What to do
Print the entire listing. Each line must match the original exactly.

Available records
Calculated properties

1. ordered Sc0.5Al0.5N (space group Pmn2_1, orthorhombic): PBE V/N 12.2 A^3/atom
2. La4HfZr2O12 (space group R-3, rhombohedral): PBEsol V/N 13.5 A^3/atom
3. SC16 GaAs: PBE V/N 22.1 A^3/atom; vs lab value: GaAs (F-43m): volume 22.59 Å³/atom (diffraction)
4. Mg3ZnTe2Se2 (space group Cmmm): PBEsol V/N 22.6 A^3/atom
5. ordered LiAl0.5Ga0.5C (space group P-4m2, tetragonal): r2SCAN+D3(BJ) V/N 9.9 A^3/atom
6. Sn4SeSO6 (space group R3m, rhombohedral): PBEsol V/N 16.7 A^3/atom
7. Pb3S2Se (space group Immm, orthorhombic): PBEsol V/N 26.6 A^3/atom
8. NbVP2 (space group Imm2, orthorhombic): PET-MAD-S 1.6 (machine-learned potential) V/N 14.6 A^3/atom
9. ilmenite-type ZnSnO3 (space group R-3): MACE-MPA-0 (machine-learned potential) V/N 11.9 A^3/atom
10. zincblende CdS: PBEsol+D3(BJ) V/N 24.4 A^3/atom; vs lab value: volume 24.81 Å³/atom (diffraction)
11. Ag (space group Fm-3m): PBE V/N 17.8 A^3/atom; vs lab value: volume 16.87 Å³/atom (diffraction)
12. SnCSi2O8 (space group C2): MACE-MPA-0 (machine-learned potential) V/N 12.6 A^3/atom
13. ZrTiNbN3 (space group Imm2): r2SCAN V/N 10.8 A^3/atom
14. Bi5SbTe9 (space group Cm, monoclinic): PET-MAD-S 1.6+D3(BJ) (machine-learned potential) V/N 34.7 A^3/atom
15. ordered Ge0.5Si0.5O2 (space group Cmmm, orthorhombic): SevenNet-0 (machine-learned potential) V/N 8.9 A^3/atom
16. Rb2Ag8Te3Se3 (space group Pmm2): PBEsol V/N 25.1 A^3/atom
17. CuNi3Al4 (space group Im-3m, cubic): LDA V/N 11.5 A^3/atom
18. rocksalt AgI: AM05 V/N 27.2 A^3/atom; vs lab value: AgI (P6mm): volume 34.45 Å³/atom (diffraction)
19. Sn3S5Se (space group R3, rhombohedral): PBE+D3(BJ) V/N 23.1 A^3/atom
20. tetragonal Fe2B: PBEsol V/N 8.7 A^3/atom; vs lab value: volume 9.24 Å³/atom (diffraction)
21. Zn3S2Se (space group R3m, rhombohedral): PBEsol V/N 20.3 A^3/atom
22. Sr3AlN3 (space group P6_3/m, hexagonal): PBEsol V/N 18.8 A^3/atom
23. Cu3Al2 (space group C2/m): PBEsol V/N 12.7 A^3/atom
24. BiSbAsPO10 (space group P1, triclinic): PBE V/N 14.2 A^3/atom
25. r-BN (space group R3m): LDA V/N 8.6 A^3/atom; vs lab value: BN (F-43m): volume 5.91 Å³/atom (diffraction)
26. 3R-MoSSe (space group R3m): SevenNet-l3i5+D3(BJ) (machine-learned potential) V/N 18.3 A^3/atom
27. PtPdCo2 (space group Pmmm, orthorhombic): MACE-MPA-0 (machine-learned potential) V/N 13.5 A^3/atom
28. Sr3ZrHf2O9 (space group Cmmm, orthorhombic): LDA V/N 13.6 A^3/atom
29. quartz-type GeO2: PET-OMAD-S (machine-learned potential) V/N 13.6 A^3/atom; vs lab value: volume 13.53 Å³/atom (diffraction)
30. IrRhPd2 (space group C2/m, monoclinic): PET-OMAD-S (machine-learned potential) V/N 14.1 A^3/atom
31. Ta3Nb3AsP5 (space group Cm, monoclinic): r2SCAN V/N 16.1 A^3/atom
32. MnBi2Te4 (space group R-3m): PBE+D3(BJ) V/N 30.5 A^3/atom; vs lab value: volume 31.69 Å³/atom (diffraction)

Response to this task
Calculated properties

1. ordered Sc0.5Al0.5N (space group Pmn2_1, orthorhombic): PBE V/N 12.2 A^3/atom
2. La4HfZr2O12 (space group R-3, rhombohedral): PBEsol V/N 13.5 A^3/atom
3. SC16 GaAs: PBE V/N 22.1 A^3/atom; vs lab value: GaAs (F-43m): volume 22.59 Å³/atom (diffraction)
4. Mg3ZnTe2Se2 (space group Cmmm): PBEsol V/N 22.6 A^3/atom
5. ordered LiAl0.5Ga0.5C (space group P-4m2, tetragonal): r2SCAN+D3(BJ) V/N 9.9 A^3/atom
6. Sn4SeSO6 (space group R3m, rhombohedral): PBEsol V/N 16.7 A^3/atom
7. Pb3S2Se (space group Immm, orthorhombic): PBEsol V/N 26.6 A^3/atom
8. NbVP2 (space group Imm2, orthorhombic): PET-MAD-S 1.6 (machine-learned potential) V/N 14.6 A^3/atom
9. ilmenite-type ZnSnO3 (space group R-3): MACE-MPA-0 (machine-learned potential) V/N 11.9 A^3/atom
10. zincblende CdS: PBEsol+D3(BJ) V/N 24.4 A^3/atom; vs lab value: volume 24.81 Å³/atom (diffraction)
11. Ag (space group Fm-3m): PBE V/N 17.8 A^3/atom; vs lab value: volume 16.87 Å³/atom (diffraction)
12. SnCSi2O8 (space group C2): MACE-MPA-0 (machine-learned potential) V/N 12.6 A^3/atom
13. ZrTiNbN3 (space group Imm2): r2SCAN V/N 10.8 A^3/atom
14. Bi5SbTe9 (space group Cm, monoclinic): PET-MAD-S 1.6+D3(BJ) (machine-learned potential) V/N 34.7 A^3/atom
15. ordered Ge0.5Si0.5O2 (space group Cmmm, orthorhombic): SevenNet-0 (machine-learned potential) V/N 8.9 A^3/atom
16. Rb2Ag8Te3Se3 (space group Pmm2): PBEsol V/N 25.1 A^3/atom
17. CuNi3Al4 (space group Im-3m, cubic): LDA V/N 11.5 A^3/atom
18. rocksalt AgI: AM05 V/N 27.2 A^3/atom; vs lab value: AgI (P6mm): volume 34.45 Å³/atom (diffraction)
19. Sn3S5Se (space group R3, rhombohedral): PBE+D3(BJ) V/N 23.1 A^3/atom
20. tetragonal Fe2B: PBEsol V/N 8.7 A^3/atom; vs lab value: volume 9.24 Å³/atom (diffraction)
21. Zn3S2Se (space group R3m, rhombohedral): PBEsol V/N 20.3 A^3/atom
22. Sr3AlN3 (space group P6_3/m, hexagonal): PBEsol V/N 18.8 A^3/atom
23. Cu3Al2 (space group C2/m): PBEsol V/N 12.7 A^3/atom
24. BiSbAsPO10 (space group P1, triclinic): PBE V/N 14.2 A^3/atom
25. r-BN (space group R3m): LDA V/N 8.6 A^3/atom; vs lab value: BN (F-43m): volume 5.91 Å³/atom (diffraction)
26. 3R-MoSSe (space group R3m): SevenNet-l3i5+D3(BJ) (machine-learned potential) V/N 18.3 A^3/atom
27. PtPdCo2 (space group Pmmm, orthorhombic): MACE-MPA-0 (machine-learned potential) V/N 13.5 A^3/atom
28. Sr3ZrHf2O9 (space group Cmmm, orthorhombic): LDA V/N 13.6 A^3/atom
29. quartz-type GeO2: PET-OMAD-S (machine-learned potential) V/N 13.6 A^3/atom; vs lab value: volume 13.53 Å³/atom (diffraction)
30. IrRhPd2 (space group C2/m, monoclinic): PET-OMAD-S (machine-learned potential) V/N 14.1 A^3/atom
31. Ta3Nb3AsP5 (space group Cm, monoclinic): r2SCAN V/N 16.1 A^3/atom
32. MnBi2Te4 (space group R-3m): PBE+D3(BJ) V/N 30.5 A^3/atom; vs lab value: volume 31.69 Å³/atom (diffraction)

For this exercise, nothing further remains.